On the heels of its Kinect for Windows software development kit (SDK), Microsoft is making available a spinoff of it that works with its robotics development toolkit.

On the heels of its Kinect for Windows software development kit (SDK), Microsoft is making available a spinoff of it that works with its robotics development toolkit.

On July 13, Microsoft made available for download its Kinect Services for RDS (Robotics Developer Studio), which is built on top of the new Kinect for Windows SDK beta. To start, Kinect Services for RDS is basically a wrapper around the core Kinect SDK enabling developers to use them with the CCR/DSS programming model that is part of RDS.

"However, this is only the beginning. Keep your eyes peeled for updates in the fall. We know that there are many practical issues for applying the Kinect technologies to robotics capabilities that we will be addressing in upcoming RDS releases," according to a new blog post on the Microsoft Robotics Blog.

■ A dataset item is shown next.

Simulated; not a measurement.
{"formula": "BaW2TeO9", "space_group": "P2_1", "property": "point defect", "of": {"defect": "interstitial H"}, "method": {"name": "r²SCAN supercell at one k-point, searched from several starting structures in PBEsol, corrected for its size, and set against HSE06's band edges", "program": "VASP 6.6.1, with our DFT code for the band edges and the permittivity, and pydefect 0.10.1 for the correction"}, "notes": ["Charges from +1 to −1 were calculated, in a supercell of 104 atoms whose images lie 11.6 Å apart. There, at one mean-value k-point, away from Γ, VASP relaxed eleven defect structures with PBEsol, and then, with r²SCAN, the best at each charge that the defect held. A relaxation stops, often at its first step in the second functional, once it is predicted to gain under 4 meV more in the first or 8 meV in the second, and that gain is counted. One that runs out of steps may have up to 50 meV left. The size correction (after Kumagai and Oba) uses a static permittivity of 13 to 23 by axis.", "Only its likeliest places were calculated, so a lower one may have been missed. Only the nearest neighbours are listed, so longer bonds may be left out. In such a compound of W, HSE06's gap may be too wide as well as too narrow, and the levels' depths err with it. The edges' error also passes into the formation energies of charged states, and of those with a shallow or localised carrier.", "The remaining notes are on the crystal's structure and ground state.", "A real form can lie above another if it is made at high pressure or temperature. DFT can also misrank two forms, as r²SCAN puts rutile above anatase, and hcp Co above bcc.", "In a wide-gap oxide of Ti, V, Nb, Ta, Mo or W, the gap in r²SCAN is typically 0 to 15% below the measured edge of absorption, by our tests."], "caution": "The crystal's structure or ground state is in some doubt; see the notes after the results.", "structure": {"cell": {"a": 5.518, "b": 7.471, "c": 8.914, "beta": 90.38}, "sites": [["Ba", "2a", 0.2339, 0, 0.4372], ["W", "2a", 0.2797, 0.5201, 0.2638], ["W", "2a", 0.2777, 0.6985, 0.8243], ["Te", "2a", 0.1231, 0.2588, 0.9134], ["O", "2a", 0.0117, 0.144, 0.7037], ["O", "2a", 0.0399, 0.4813, 0.8289], ["O", "2a", 0.0494, 0.3413, 0.1254], ["O", "2a", 0.2074, 0.6779, 0.0564], ["O", "2a", 0.2123, 0.7195, 0.6314], ["O", "2a", 0.2692, 0.3719, 0.416], ["O", "2a", 0.4668, 0.9047, 0.8562], ["O", "2a", 0.4826, 0.0463, 0.1712], ["O", "2a", 0.478, 0.6844, 0.3334]], "relaxed_in": "r²SCAN", "starting_structure": "a measured one from the Crystallography Open Database"}, "values": {"host_band_gap_eV": 4.61, "stable_charges": [1, 0, -1], "transition_levels": [{"charges": "+1/0", "above_valence_band_eV": 3.4, "below_conduction_band_eV": 1.21}, {"charges": "0/-1", "above_valence_band_eV": 3.72, "below_conduction_band_eV": 0.89}], "formation_energy_with_fermi_level_at_valence_band_top_eV": {"+1": -1.9, "0": 1.5, "-1": 5.22}, "formation_energy_with_fermi_level_in_mid_gap_eV": 0.4, "growth_for_these_energies": {"favours_the_defect": "most", "chemical_potentials_from_elements_at_0_K_eV": {"H": -0.77}, "in_equilibrium_with": ["elemental Te", "solid TeO₂ from the Materials Project", "solid H₂O from the Materials Project"]}, "unpaired_electrons": {"+1": 0, "0": 1, "-1": 0}, "capture_of_a_carrier": {"charge_before": 0, "captures": "hole", "zero_phonon_line_eV": 3.4, "relaxation_energy_eV": 1.33, "mean_phonon_energy_meV": 47, "huang_rhys_factor": 28.2, "classical_barrier_to_nonradiative_capture_eV": 0.8, "emission_peak_if_radiative_eV": 2.07, "emission_width_at_300_K_eV": 0.69}}, "ground_state": {"method": "r²SCAN", "program": "our DFT code", "energy_above_hull_meV_per_atom": 8, "magnetic_order": "none"}, "notes_on_the_results": {"notes": ["Aligned by the mean electrostatic potential, HSE06's valence-band top lies 0.60 eV below r²SCAN's, and its conduction-band bottom 0.42 eV above r²SCAN's, whose gap is 3.59 eV with the supercell's settings. These values leave out spin–orbit coupling, which narrows the ground state's gap by 0.08 eV. Unless it is said below, a deep level stays put while those edges move, so its depth changes by that edge's shift.", "At a charge of +1, it has 1 O at 0.99 Å. At a charge of 0, with one unpaired electron and 63% of the atoms' spin on one Te, it has 1 O at 0.99 Å. At a charge of −1, it has 1 O at 0.98 Å.", "From H₂ gas at 1000 K and 1 bar, whatever else that would form, H⁺ costs −1.97 eV with the Fermi level at the valence-band top.", "At a charge of 0 the defect can capture a hole from the valence-band top, which frees 3.40 eV. The atoms then move, by 5.4 amu^½ Å in mass-weighted distance, and give 1.33 eV to phonons, so the emission peaks at 2.07 eV. Of that relaxation, 0.29 eV is the correction for the cell's size, mostly for the ions' polarisation beyond it. The motion and its forces are only those within the cell. By the forces that set off that motion, the phonons' mean energy is 47 meV, and so the Huang–Rhys factor is 28. That makes the band 0.59 eV wide at half its height in the cold, and 0.69 eV at 300 K. The two states' parabolas cross 0.80 eV up, which is the classical barrier to capture without light. Any error in HSE06's gap passes into these energies. Stiff modes rule the phonons' mean energy, so the Huang–Rhys factor is a lower bound. The hole is taken from its band's edge, though by this method it first traps itself in this crystal, by 0.71 eV, which would lower the zero-phonon line by as much. In our tests in GaN, this method's emission peaks were 0.15 to 0.9 eV too low.", "In r²SCAN the lowest state at a charge of −1 came from the proton's own structure, and lies 0.64 eV below the best from the other starting structures. From +1 to that state the H stays bonded to O, and one Te–O bond lengthens from 2.09 to 2.88 Å.", "H is bonded at −1 as it is at +1, so it isn't a hydride there, and the two electrons are on the host.", "H₂ and O₂ are taken as no richer than at 1000 K and 1 bar, and all else is at 0 K. Steam and hydrogen's other gaseous compounds are counted only as solids at 0 K, so in a crystal that hydrogen reduces easily the true formation energy is higher. With the Fermi level less than 1.90 eV above the valence-band top its energy is below zero, so it would form until it had pushed the Fermi level back.", "The remaining notes are on the crystal's structure and ground state.", "The crystal lies 8 meV per atom above another structure of this formula, in space group Pnma."], "on_the_method": {"known_error": "This sort of defect wasn't checked systematically, but donors' levels deeper than 0.1 eV were 0.4 eV from measured ones on average, and anion vacancies' 0.6 eV; formation energies were 0.5 eV off for Schottky and Frenkel pairs, nearly all in halides, and a like calculation of neutral oxygen vacancies was 0.8 eV off."}}, "run_times": {"this_property": ["Our DFT code, HSE06 single point with band energies (26 atoms, 16 k-points, bands at 5 k-points): 3.2 min on 16 vCPUs (AMD EPYC).", "Our DFT code, r²SCAN single point with band energies (26 atoms, 48 k-points, bands at 4 k-points): 15 s on 16 vCPUs (AMD EPYC).", "Our DFT code, r²SCAN DFPT Γ-point phonons, permittivity and Born charges with their ground state (26 atoms, 24 k-points, further k-points of its own for the field's response): 88 s on 16 vCPUs (AMD EPYC).", "pydefect, finite-size charge corrections, 14 runs: 2 to 3 s each on 4 vCPUs, summing to 35 s.", "Its runs, timed or not, include those on the perfect crystal, and any on an element, but not those behind its hull of competing phases."]}}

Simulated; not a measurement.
{"formula": "Co3B7O13Cl", "space_group": "R3c", "property": "surface energy and band edges", "of": {"face": "(0 1 -1 5)", "terminations": ["Cl (out of O4Cl), with O (out of CoO2) at 0.29 Å, 2 Co at 0.55 Å, 2 O (out of BO4) at 0.73 Å and O at 1.28 Å beneath it as cut", "BO, with BO2 (out of BO4) at 0.19 Å, CoO (out of CoO2) at 0.50 Å, 4 O (out of O4Cl) at 0.76 Å and O at 1.06 Å beneath it as cut"]}, "method": {"name": "r²SCAN+U (U = 2.3 eV on Co) on a slab", "program": "dft"}, "notes": ["The cut isn't flat, but goes round some atoms.", "The cut breaks 5.8 B–O (1.37 to 1.46 Å) and 5.8 Co–O (2.03 to 2.08 Å) bonds per nm², for the two new faces together.", "The slab's two sides differ, so its energy and stress are their means, and any pair of numbers is in the order of the terminations.", "With a U, the d or f electrons at a face may have several states, and no other was sought.", "The slab is bare and stoichiometric. A learned potential (PET-OMat) chose its cut.", "The remaining notes are on the crystal's structure and ground state.", "In our tests on oxides, the gap in r²SCAN with a U missed measured ones by 0.5 eV on average, and was about as often too wide as too narrow.", "r²SCAN+U can choose the wrong magnetic order, or give one to a crystal that really has none."], "caution": "Some of these results are doubtful; see the notes after them.", "values": {"mean_surface_energy_J_per_m2": null, "ionisation_energy_eV": null, "electron_affinity_eV": null}, "structure": {"cell": {"a": 8.546, "c": 21.026}, "sites": [["Co", "18b", 0.0384, 0.5177, 0], ["B", "6a", 0, 0, 0.1085], ["B", "18b", 0.0037, 0.5017, 0.2564], ["B", "18b", 0.1019, 0.2043, 0.4783], ["O", "6a", 0, 0, 0.4956], ["O", "18b", 0.0002, 0.1601, 0.6115], ["O", "18b", 0.0229, 0.2212, 0.9191], ["O", "18b", 0.0259, 0.4377, 0.6949], ["O", "18b", 0.0709, 0.3759, 0.1372], ["Cl", "6a", 0, 0, 0.2736]], "relaxed_in": "r²SCAN+U (U = 2.3 eV on Co)", "starting_structure": "a calculated one from the Materials Project", "slab": {"atoms": 240, "thickness_A": 18.3, "surface_cell": {"a": 8.55, "b": 14.82, "gamma": 73.2}}}, "ground_state": {"method": "r²SCAN+U", "program": "dft", "energy_above_hull_meV_per_atom": 0, "magnetic_order": "antiferromagnetic"}, "notes_on_the_results": {"notes": ["As cut, the slab has an electric field inside, from a polar cut or from charge that passes between its sides, and it wasn't relaxed. Another termination of this face needn't have one. Such a field tilts a slab's levels, and makes its energy depend on its thickness. So its figures are unreliable, and none is given as a value."], "on_the_method": {"known_error": "None applies, since it gives no value."}}, "run_times": {"this_property": ["The learned potential PET-OMat, first guess at the structure, which DFT may not use (48 atoms): 14 s on 4 vCPUs (Intel Xeon).", "The learned potential PET-OMat, screening and relaxations of candidate slabs, 8 runs: from 10 s (at most 96 atoms) to 17 min (at most 200 atoms, 9 faces) on 16 vCPUs, summing to 38 min.", "r²SCAN+U single point, 21 runs (spin-polarised): from 60 s (48 atoms, 36 k-points) to 97 min (144 atoms, 49 k-points, cell with vacuum) on 16 vCPUs (Intel Xeon), summing to 8.1 h.", "r²SCAN+U single point, 5 runs (spin-polarised, cell with vacuum): from 53 min (240 atoms, 28 k-points) to 4.4 h (240 atoms, 35 k-points) on 32 vCPUs (Intel Xeon), summing to 9.2 h.", "r²SCAN+U relaxation in a fixed cell, 3 runs (spin-polarised): from 2.5 min (48 atoms, 36 k-points, 6 steps) to 41 min (240 atoms, 4 k-points, cell with vacuum, 14 steps) on 16 vCPUs (Intel Xeon), summing to 64 min.", "r²SCAN+U single point with band energies, 2 runs (spin-polarised): 39 s (48 atoms, 16 k-points, bands at 1 k-point) and 22 min (240 atoms, 6 k-points, bands at 17 k-points, cell with vacuum) on 16 vCPUs (Intel Xeon).", "HSE06 single point (48 atoms, 16 k-points, spin-polarised): 6.1 min on 16 vCPUs (Intel Xeon).", "HSE06 single point, with its SCF unconverged (144 atoms, 2 k-points, spin-polarised, cell with vacuum): 44 min on 32 vCPUs (Intel Xeon).", "HSE06 single point (144 atoms, 2 k-points, spin-polarised, cell with vacuum): 9.4 h on 32 vCPUs (Intel Xeon).", "Together these used 784 vCPU-hours.", "These runs were for 7 cuts of its faces together."]}}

"A few years ago, we recognized that the dawn of robotics in the consumer market was coming, and asked ourselves how we could drive the technologies that will make robotics relevant to the consumer market. There is very interesting and exciting work that is taking place in academia, research, community, and among many start-ups. We didn’t want to replicate these efforts, so we decided to focus on leveraging Microsoft’s vast portfolio of technologies, and the brainpower of Microsoft Research to develop capabilities, scenarios, and experiences that are necessary to push Robotics over the last 'hump' to become part of our everyday live," post author and General Manager of Microsoft Robotics, Stathis Papaefstathiou, blogged.

I just wondered last week whether Microsoft's robotics effort was still alive, given we've heard next to nothing from that team for ages. Given today's update, it sounds like they're still ticking.

Microsoft rolled out the Kinect for Windows SDK beta for non-commercial use in June. Officials have said there will be a commercial version of the SDK, but have declined to say when.  The beta runs on Windows 7 PCs only and is available under a custom Microsoft academic license. The SDK supports C++, C# or Visual Basic development via Visual Studio 2010, and is under 100 MB in size. The SDK was developed jointly by Microsoft Research and the company’s Interactive Entertainment Business unit.